I earn my bread with Pharo Smalltalk. And I use all the modern trappings:

CI with Jenkins Source versioned in Github Unit tests

Used to use Java, C, C++, PHP, and some Tcl/Tk.

Smalltalk is above all of these in terms of pleasure of coding. That's factor number one for me as this is what keeps motivation high.

I've been able to be faster, with less errors, and more features than any of the aforementioned languages once I passed a given experience threshold.

Pharo works nicely with the command line and on headless servers.

One can write text files that are loaded at runtime too, so scripting it fine too.

It would be nice to have a webdav view on an image so that one could have that "files" view and edit things with Vim for example. Well, one can do that already with a git checkout, I am just speaking about doing it on a live image. There are working POCs of that (e.g. Spoon from Craig Latta) and some work is going forward in that direction as well these days.


DabbleDB was written using Seaside, a framework which ran in Squeak (and other Smalltalk implementations).

DabbleDB met with rave reviews. http://press.dabbledb.com/ Within a couple of years the company behind it were bought by Twitter (2010) and DabbleDB closed down. http://en.wikipedia.org/wiki/Dabble_DB Clearly Twitter didn't buy this Smalltalk company because their product was a threat to Twitter.

It may well be that there are hugely successful corporations who are using Smalltalk and keeping quiet about it. Or it may be that being a successful Smalltalk developer is a sign of being a great developer.


You might want to take a look at flow, the full stack framework to make single page applications with Smalltalk https://github.com/flow-stack/flow


Yes, yes and yes but professionally will be hard. Plenty of folks on the pharo list would be happy to help get you started.

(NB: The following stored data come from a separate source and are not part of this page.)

VB2(10-12) (P6/mmm)/AlAs(110) (F-43m), lattice match 3 | ML-r2SCAN+rVV10 with HSE06 band edges (remark: this method failed a lab check) | Schottky barrier to the conduction band: 0.85 eV
amorphous As30In11Se59 | ML-r2SCAN+rVV10 (remark: a learned potential made the glass) | formation energy per atom (E_form): -0.17 eV/atom
Na7SrAl8O15N (P1) | ML-HSE06 | predicted energy gap: 3.94 eV
Tl on BeTe(110) | ML-r²SCAN | interfacial energy σ: 0.21 J/m²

# Neural-network predictions (not calculations)

At the ML-r2SCAN+rVV10 level, Im-3m Nb(111) on P-3m1 SnSe2(0001) (remark: this method failed a lab check) shows a work of separation of 3.68 J/m². At the ML-r2SCAN+rVV10 level, Fm-3m Cu(100) on Imma Zn2SnO4(001) [spinel (100)] (remark: this method failed a lab check) shows a work of separation of 1.61 J/m².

Compound  Space group  Method  Volume per atom [Å3/atom]
RbBeZnGaTe₄  I4̄, No. 82  ML-HSE06+D3  29.1
LaZrAs  P4/mbm, No. 127  ML-DFT-r2SCAN  25.1
ordered Ti₀.₅Hf₂.₅Re₂  R3̄m, No. 166  ML-DFT-r2SCAN  17.9
B12H12Cl2N2Zn  P21/m  ML-r2SCAN+rVV10  10.4
ScZrSn  P4/nmm, No. 129  ML-r2SCAN+rVV10  23.6
Tl₂₁SnSb₇Se₂₂  P2₁3, No. 198  ML-r2SCAN+rVV10  29.9
Sn₄W₃Ca₂  C2/m, No. 12  ML-DFT-r2SCAN  23.2
BaTlInO4  C2/m  ML-r2SCANh  16.0
Sc₂Ni₂Zn  Immm, No. 71  ML-DFT-r2SCAN  15.7
KYCuBiS₄  Cmcm, No. 63  ML-DFT-r2SCAN  23.8
CeHfNb₄N₈  Cm, No. 8  ML-DFT-r2SCAN  12.2
VPd₆Ni₂  C2/m, No. 12  ML-DFT-r2SCAN  13.8
BiTe₂Br₄  P1̄, No. 2  ML-r2SCAN+rVV10  35.2
Tl₂BCr₂Se₆  C2/m, No. 12  ML-DFT-r2SCAN  24.6
Sc₄Nb₄Pt  I4/mmm, No. 139  ML-DFT-r2SCAN  19.8
PbZn₆In₈Se₂₀  I4̄, No. 82  ML-DFT-HSE06  27.4
KGaO2  Pna21  ML-DFT-r2SCAN  15.6
LiBa₂UTe₅  Cmc2₁, No. 36  ML-r2SCAN+rVV10  35.4
Cu₂NbPd  P4/mmm, No. 123  ML-DFT-r2SCAN  13.9
Zr2NiGaIn2  Pm  ML-DFT-r2SCAN  19.7
Ba₄LaAsSe₄  I4/m, No. 87  ML-r2SCAN+rVV10  34.6
CaCuMg₁₁  C2/m, No. 12  ML-DFT-r2SCAN  22.5
Th3SiGe2S12  Pmma  ML-HSE06+D3  22.3
CrIrGe₂  Pna2₁, No. 33  ML-DFT-r2SCAN  15.6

Is Pharo the state of the art?


Pharo is the closest thing to a de facto standard. It has a huge following, perhaps even the biggest of all Smalltalk users. It's the reference implementation for Seaside, the best of the Smalltalk web frameworks. It's the reference implementation for Amber, the best of the client-side web tools. I see little reason to consider anything else.

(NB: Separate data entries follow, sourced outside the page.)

Ni2Na (Fd-3m), (100) surface by ML-DFT (r2SCAN) => meta-GGA (r2SCAN) adsorption energy for *O -0.9 eV
CoYLa2Sr (P4/mmm), (110) surface by ML-RPBE => nitrogen adsorption energy calculated with the RPBE functional -2.0 eV
GaZr3 (Fm-3m), (111) surface by ML-RPBE => hydrogen adsorption energy calculated with the RPBE functional -0.9 eV
Ga3PtCa3Ge2 (P-62m), (11-20) surface by ML-RPBE => hydrogen adsorption energy calculated with the RPBE functional -0.3 eV
Bi4NiCr (P2/m), (011) surface by ML-RPBE => nitrogen adsorption energy calculated with the RPBE functional 0.9 eV
V2HfB2 (P4/mbm), (211) surface by ML-RPBE => RPBE E_ad(CO) -2.5 eV
Ta2Ge3 (Pnma), (100) surface by ML-DFT (r2SCAN) => meta-GGA (r2SCAN) adsorption energy for *O -1.0 eV
BaPd4P2 (P42/mnm), (101) surface by ML-RPBE => hydrogen adsorption energy calculated with the RPBE functional -0.3 eV
Ni5F3 (I4/mcm), (102) surface by an ML model of the study of adsorption in HSE06+D4 (starting from r2SCAN's structures) => HSE06-D4 E_ad of H -0.7 eV
AuMn6Ge (P4/mmm), (100) surface by an ML model of the study of adsorption in HSE06 (starting from r2SCAN's structures) => E_ads of H2O (HSE06) -0.5 eV
Pa2Al7Co2Si7Ni4 (P3m1), (01-11) surface by ML-RPBE => carbon adsorption energy calculated with the RPBE functional 2.3 eV
AlHf2P (P6_3/mmc), (10-10) surface by ML-DFT (r2SCAN) => meta-GGA (r2SCAN) adsorption energy for *F -2.4 eV
HgNaCs2F6 (Fm-3m), (331) surface by ML-DFT (r2SCAN) => HCOO adsorption energy (r2SCAN) -0.6 eV
Ho3AlIn (Pm-3m), (100) surface by ML-DFT (r2SCAN) => meta-GGA (r2SCAN) adsorption energy for *S -3.9 eV
OsScHo (Pnma), (301) surface by ML-RPBE => RPBE E_ad(OH) -2.0 eV
Al3In (Pm-3m), (111) surface by ML-DFT (r2SCAN) => meta-GGA (r2SCAN) adsorption energy for *F -1.4 eV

The best part of Pharo is that you get everything from the ground up: VM code, image objects, tools, all is accessible and can be shaped to one's will.

Try to do that with Eclipse or IntelliJ's tools!

This is making one reach an understanding of the computing platform which is very beneficial in terms of mastering one's craft.


No, the state of the art are commercial versions that still persist like VisualWorks, the Smalltalk I used at the university in the early 90's.

http://www.cincomsmalltalk.com/main/products/visualworks/


In open source, yes. And probably also overall. They are even doing iOS targetting, if I remember correctly.

At least many of the commercial Windows implementations (Dolphin?) seem to be a bit dormant.


This, and also I am specifically interested in if you can do modern web development in it, and if playing with smalltalk will result in similar epiphanies that learning multiple functional languages did.


It's hard to embed in your regular flow because of the image based nature. If regular files systems and git(hub) are your thing be prepared for some drastic adjustments.

Also, it is quite slow. But it is definitely worth a look just for the added insights into what programming could be like.


"If regular files systems and git(hub) are your thing be prepared for some drastic adjustments."

Not so with Pharo. And "slow" relative to what? Surely not compared with Ruby or Python, two of HN's darling languages.


Slow? You mean in execution? You can't mean in development!